Experiencing a miscarriage can be devastating. Often times support people are unsure of what to do out of fear of making things “worse” for the parents involved. Read along to learn some helpful tips on ways to support someone experiencing a miscarriage.
1. Periodically check in the first two-four weeks
Often times we do a great job checking in immediately after a person suffers a loss. Typically, the outreach tapers down as time goes on. However, your support is still needed days/weeks after the loss has been experienced! Sending a quick text letting the person know that you are still thinking of them goes a long way (especially after some time has passed)!
2. Be mindful of the language that you are using
Please be mindful of the language that you are using in attempt to comfort the person who has experienced the miscarriage! Phrases such as “at least you were only x weeks along,” or “you can just try again next month” are not helpful. In fact, they can further isolate the people involved. If you can’t relate to the situation, just let them know that you are there and that you love them. You don’t need to come up with the perfect saying or phrase – just letting them know that you are their support system is enough!
3. Share helpful resources
Remind the parents that their experience is valid and offer your help putting them in contact with resources for support such as the March of Dimes or Return to Zero – they both offer many helpful resources and virtual support groups that can be attended! Social media support is also available via Facebook through Pregnancy After Loss support which also offers sub-groups by trimester. Renée wrote a blog post on her personal experience, “Renée’s Miscarriage Story,” that you could share with them to make them feel not as alone.
4. Offer physical support
If the parents have other children, offer to watch them while the mother recovers both mentally and physically from the loss. You can also drop off meals, send e-gift cards for third party food delivery, or offer to pick up a drive-up grocery order for the parents as well.
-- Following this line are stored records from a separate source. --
Calculated properties

1. ScPdCuSn (F-43m): r2SCAN meta-GGA lattice parameter a 6.465 Å, crystallographic density D$_{x}$ 8.203 g/cm3, average nearest-neighbor distance ⟨d$_{NN}$⟩ 2.799 Å
2. monoclinic ScSBr (C2/m, No. 12): HSE06+D3(BJ) lowest Γ-point phonon frequency excluding acoustic modes (imaginary reported as negative) 39.64 cm^-1
3. cubic Zn$_{2}$TiMg (Fm-3m, No. 225): HSE12 (remark: without LO-TO splitting) highest phonon wavenumber at q = 0 (without LO–TO splitting) 272 cm^-1
4. rhombohedral BeK$_{2}$Rb$_{2}$AsP (R3m, No. 160), -1% uniaxial strain along [11-20]: r2SCAN meta-GGA atomic volume 35.3 Å^3/atom
5. monoclinic ZnCu$_{2}$SiSSe$_{3}$ (Cm, No. 8), +0.8% biaxial strain in the (001) plane: GGA-PBEsol elastic strain energy 0.690 meV atom⁻¹, mean biaxial stress (tension positive) 0.691 GPa
6. tetragonal Ru$_{2}$LaGeAs (I4mm, No. 107): optB86b-vdW density of states within about 0.2 eV of the Fermi energy 0.460 states/eV per atom
7. monoclinic Bi$_{2}$EuNa$_{3}$S$_{6}$ (C2/m, No. 12): PET-OMat-S (machine-learned potential) compression modulus 40 GPa
8. trigonal Cd$_{2}$OSe (P3m1, No. 156), at 1 GPa: r2SCANh atomic volume 21.6 Å^3/atom
9. tetragonal MoNbN (P4/nmm, No. 129): r2SCAN meta-GGA phonon resistivity ρ$_{ph}$ perpendicular to c at room temperature 10.25 μΩ cm, c-axis resistivity due to electron-phonon scattering at room temperature 51.16 μΩ cm, electron-phonon coupling constant λ 0.478, electron MFP at room temperature 12.32 nm
10. monoclinic Al$_{2}$GaB$_{2}$N$_{5}$ (Cm, No. 8): r2SCAN meta-GGA ε$_{s}$ 11.0
11. rhombohedral SnNaAs (R3m, No. 160): GGA-PBEsol formation enthalpy -0.31 eV/atom
12. hexagonal Al$_{3}$RhTa$_{2}$ (P6$_{3}$/mmc, No. 194): GGA-PBEsol compression modulus 188 GPa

5. Don’t be afraid to talk about it!
The topic of miscarriage is unfortunately still taboo. Therefore, many people feel uncomfortable talking about miscarriage, despite how common the occurrence is! If you have experienced a loss, ask if you may share your experience. This helps those suffering see that they are not alone and that it is 100% okay to talk about this miscarriage. Remind the mother that the miscarriage is not her fault. As always, be empathetic and remember to do for others what you wish would have been done for you during any time of need.